Seeing through the data fog: Investigative tech comes of age

Seeing through the data fog: Investigative tech comes of age

Establishing the facts in fraud, bribery and other probes has always been a lengthy and painstaking task. And the challenge has been heightened by having to scan through endless data from more sources than ever.

Alongside emails, board minutes and phone records, there are now texts, instant messages, social media communications and publicly sourced intelligence. On the transactional side, you could now be trawling through millions of rows and columns of accounting, trading and market data.

The even bigger challenge is collecting together the evidence from all these multiple sources to reveal the patterns in the case – linking text communications to suspicious trades and financial reporting, for example.

Investigation map

In response to this challenge, a new generation of technology is coming on-stream.

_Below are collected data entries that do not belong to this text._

According to ML-HSE06 + SOC, the Si1−xGex (x = 0.125)/InxAl1−xP (x = 0.3125) heterojunction, (001) orientation, at the in-plane lattice constant of AlP (remark: this method failed a lab check) has a ΔE_v (first layer relative to the second layer) of 0.56 eV. At the ML-HSE06 + SOC level, the MgS1−xTex (x = 0.6875)/CdSe heterojunction, (110) orientation, at the in-plane lattice constant of MgS0.3125Te0.6875 (remark: this method failed a lab check) shows a ΔE_v (first layer relative to the second layer) of 0.06 eV. According to ML-HSE06 + SOC, the In0.125Al0.8125Ga0.0625N/AlN heterojunction, (0001) orientation, at the in-plane lattice constant of GaN (remark: this method failed a lab check) has a ΔE_v (first layer relative to the second layer) of 0.06 eV. According to ML-HSE06 + SOC, the CdS/Ge heterojunction, (110) orientation, at the in-plane lattice constant of InP (remark: this method failed a lab check) has a ΔE_v (first layer relative to the second layer) of -1.98 eV. According to ML-HSE06 + SOC, Al0.9375In0.0625As/Hg0.3125Zn0.6875S0.4375Te0.5625 on GaAs(110) (remark: this method failed a lab check) has a ΔE_v (first layer relative to the second layer) of -0.41 eV. According to ML-HSE06 + SOC, ZnSe/In0.125Al0.5Ga0.375As0.625P0.375 on AlAs0.625P0.375(001) (remark: this method failed a lab check) has a ΔE_v (first layer relative to the second layer) of -0.52 eV. At the ML-HSE06 + SOC level, the InxGa1−xAs (x = 0.4375)/Al0.5625Ga0.4375As0.6875Sb0.3125 heterojunction, (001) orientation, at the in-plane lattice constant of Zn0.625Cd0.375Se (remark: this method failed a lab check) shows a ΔE_v (first layer relative to the second layer) of -0.04 eV. According to ML-HSE06 + SOC, the Ge/Si1−xGex (x = 0.0625) heterojunction, (001) orientation, at the in-plane lattice constant of InP (remark: this method failed a lab check) has a ΔE_v (first layer relative to the second layer) of 0.50 eV. At the ML-HSE06 + SOC level, the GaAs1−xSbx (x = 0.125)/InxGa1−xAs (x = 0.625) heterojunction, (001) orientation, at the in-plane lattice constant of InP (remark: this method failed a lab check) shows a ΔE_v (first layer relative to the second layer) of 0.22 eV. At the ML-HSE06 + SOC level, the Zn0.125Cd0.1875Mg0.6875Se/MgS1−xTex (x = 0.375) heterojunction, (001) orientation, at the in-plane lattice constant of InP (remark: this method failed a lab check) shows a ΔE_v (first layer relative to the second layer) of -0.64 eV. According to ML-HSE06 + SOC, Ga0.5625Al0.4375Sb0.9375P0.0625/In0.625Al0.375As0.75Sb0.25 on InP(001) (remark: this method failed a lab check) has a ΔE_v (first layer relative to the second layer) of 0.40 eV. According to ML-HSE06 + SOC, the InxGa1−xSb (x = 0.25)/In0.125Al0.4375Ga0.4375Sb heterojunction, (001) orientation, at the in-plane lattice constant of InAs (remark: this method failed a lab check) has a ΔE_v (first layer relative to the second layer) of 0.23 eV. According to ML-HSE06 + SOC, the InxGa1−xAs (x = 0.5)/In0.1875Al0.8125As0.125Sb0.875 heterojunction, (001) orientation, at the in-plane lattice constant of InP (remark: this method failed a lab check) has a ΔE_v (first layer relative to the second layer) of -0.48 eV. At the ML-HSE06 + SOC level, the In0.6875Ga0.3125As0.125P0.875/In0.1875Al0.5Ga0.3125As heterojunction, (110) orientation, at the in-plane lattice constant of Hg0.5625Zn0.4375S0.5Se0.5 (remark: this method failed a lab check) shows a ΔE_v (first layer relative to the second layer) of -0.14 eV. According to ML-HSE06 + SOC, the HgxMg1−xTe (x = 0.0625)/Hg0.6875Cd0.3125Se0.1875Te0.8125 heterojunction, (110) orientation, at the in-plane lattice constant of CdS0.1875Te0.8125 (remark: this method failed a lab check) has a ΔE_v (first layer relative to the second layer) of -0.87 eV. According to ML-HSE06 + SOC, the HgxCd1−xTe (x = 0.625)/MgS heterojunction, (001) orientation, at the in-plane lattice constant of InAs (remark: this method failed a lab check) has a ΔE_v (first layer relative to the second layer) of 2.24 eV.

amorphous SiO<sub>2</sub>/HfO<sub>2</sub> stack with an oxide layer whose cations are 50% actinium and 50% yttrium by ML-r2SCAN (remark: a learned potential made the glass; this method failed a lab check; the HfO2 is largely crystalline) → shift in threshold voltage -0.518 V
amorphous SiO<sub>2</sub>/HfO<sub>2</sub> stack with an oxide layer whose cations are 75% strontium and 25% yttrium by ML-r2SCAN (remark: a learned potential made the glass; this method failed a lab check; the HfO2 is largely crystalline) → shift in threshold voltage -1.012 V
amorphous SiO2/HfO2 with an oxide layer of 50% Sn and 50% Te by ML-r2SCAN (remark: a learned potential made the glass; this method failed a lab check; the HfO2 is largely crystalline) → shift in threshold voltage -0.415 V
amorphous SiO<sub>2</sub>/HfO<sub>2</sub> stack with an oxide layer whose cations are 75% phosphorus and 25% thorium by ML-r2SCAN (remark: a learned potential made the glass; this method failed a lab check; the HfO2 is largely crystalline) → shift in threshold voltage -0.512 V
amorphous SiO<sub>2</sub>/HfO<sub>2</sub> stack with an oxide layer whose cations are 75% aluminum and 25% cesium by ML-r2SCAN (remark: a learned potential made the glass; this method failed a lab check; the HfO2 is largely crystalline) → shift in threshold voltage -0.529 V
amorphous SiO<sub>2</sub>/HfO<sub>2</sub> stack with an oxide layer whose cations are 75% lanthanum and 25% barium by ML-r2SCAN (remark: a learned potential made the glass; this method failed a lab check; the HfO2 is largely crystalline) → shift in threshold voltage -0.889 V
amorphous SiO<sub>2</sub>/HfO<sub>2</sub> stack with an oxide layer whose cations are 75% niobium and 25% neodymium by ML-r2SCAN (remark: a learned potential made the glass; this method failed a lab check; the HfO2 is largely crystalline) → shift in threshold voltage -0.239 V
amorphous SiO<sub>2</sub>/HfO<sub>2</sub> interface modified by a layer of bismuth oxide by ML-r2SCAN (remark: a learned potential made the glass; this method failed a lab check; the HfO2 is largely crystalline) → shift in threshold voltage -0.719 V
amorphous SiO<sub>2</sub>/HfO<sub>2</sub> stack with an oxide layer whose cations are 75% scandium and 25% neodymium by ML-r2SCAN (remark: a learned potential made the glass; this method failed a lab check; the HfO2 is largely crystalline) → shift in threshold voltage -0.256 V
amorphous SiO<sub>2</sub>/HfO<sub>2</sub> stack with an oxide layer whose cations are 50% barium and 50% sodium by ML-r2SCAN (remark: a learned potential made the glass; this method failed a lab check; the HfO2 is largely crystalline) → shift in threshold voltage -1.499 V
amorphous SiO<sub>2</sub>/HfO<sub>2</sub> stack with an oxide layer whose cations are 50% barium and 50% radium by ML-r2SCAN (remark: a learned potential made the glass; this method failed a lab check; the HfO2 is largely crystalline) → shift in threshold voltage -1.271 V
amorphous SiO<sub>2</sub>/HfO<sub>2</sub> gate stack with 10.9×10¹⁴ cations/cm² in its NbO_x dipole layer by ML-r2SCAN (remark: a learned potential made the glass; this method failed a lab check; the HfO2 is largely crystalline) → shift in threshold voltage -0.238 V
amorphous SiO<sub>2</sub>/HfO<sub>2</sub> stack with an oxide layer whose cations are 75% strontium and 25% neodymium by ML-r2SCAN (remark: a learned potential made the glass; this method failed a lab check; the HfO2 is largely crystalline) → shift in threshold voltage -1.045 V
amorphous SiO<sub>2</sub>/HfO<sub>2</sub> stack with an oxide layer whose cations are 75% dysprosium and 25% cesium by ML-r2SCAN (remark: a learned potential made the glass; this method failed a lab check; the HfO2 is largely crystalline) → shift in threshold voltage -0.739 V
amorphous SiO2/HfO2 with an oxide layer of 75% La and 25% Sc by ML-r2SCAN (remark: a learned potential made the glass; this method failed a lab check; the HfO2 is largely crystalline) → shift in threshold voltage -0.540 V
amorphous SiO<sub>2</sub>/HfO<sub>2</sub> stack with an oxide layer whose cations are 75% gadolinium and 25% neodymium by ML-r2SCAN (remark: a learned potential made the glass; this method failed a lab check; the HfO2 is largely crystalline) → shift in threshold voltage -0.485 V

Key innovations include our platform that enables investigators to bring all the evidence together in one place, connect the various dots and place the findings on a timeline. The result is an investigation map that visualises the critical patterns within the case.

Benefits include cutting through the fog of data and often sophisticated concealment that might otherwise have allowed wrongdoing to remain hidden, or difficult to prove. For example, we could map and connect different types of evidence to pinpoint preferential pricing among traders and counter-parties and how.

By honing-in on trades that didn’t fit the pricing pattern seen elsewhere, joining this to various communications and matching these threads against the timeline in accounting records, we were able to show which people within the company were acting in collusion with the counter-party to facilitate corrupt payments.

Fast-advancing field

The other big benefit of embracing technology is freeing up investigators from a lot of time-consuming legwork, so they can bring their expertise to bear in evaluating the evidence, consolidating findings and applying the lessons to help safeguard your business.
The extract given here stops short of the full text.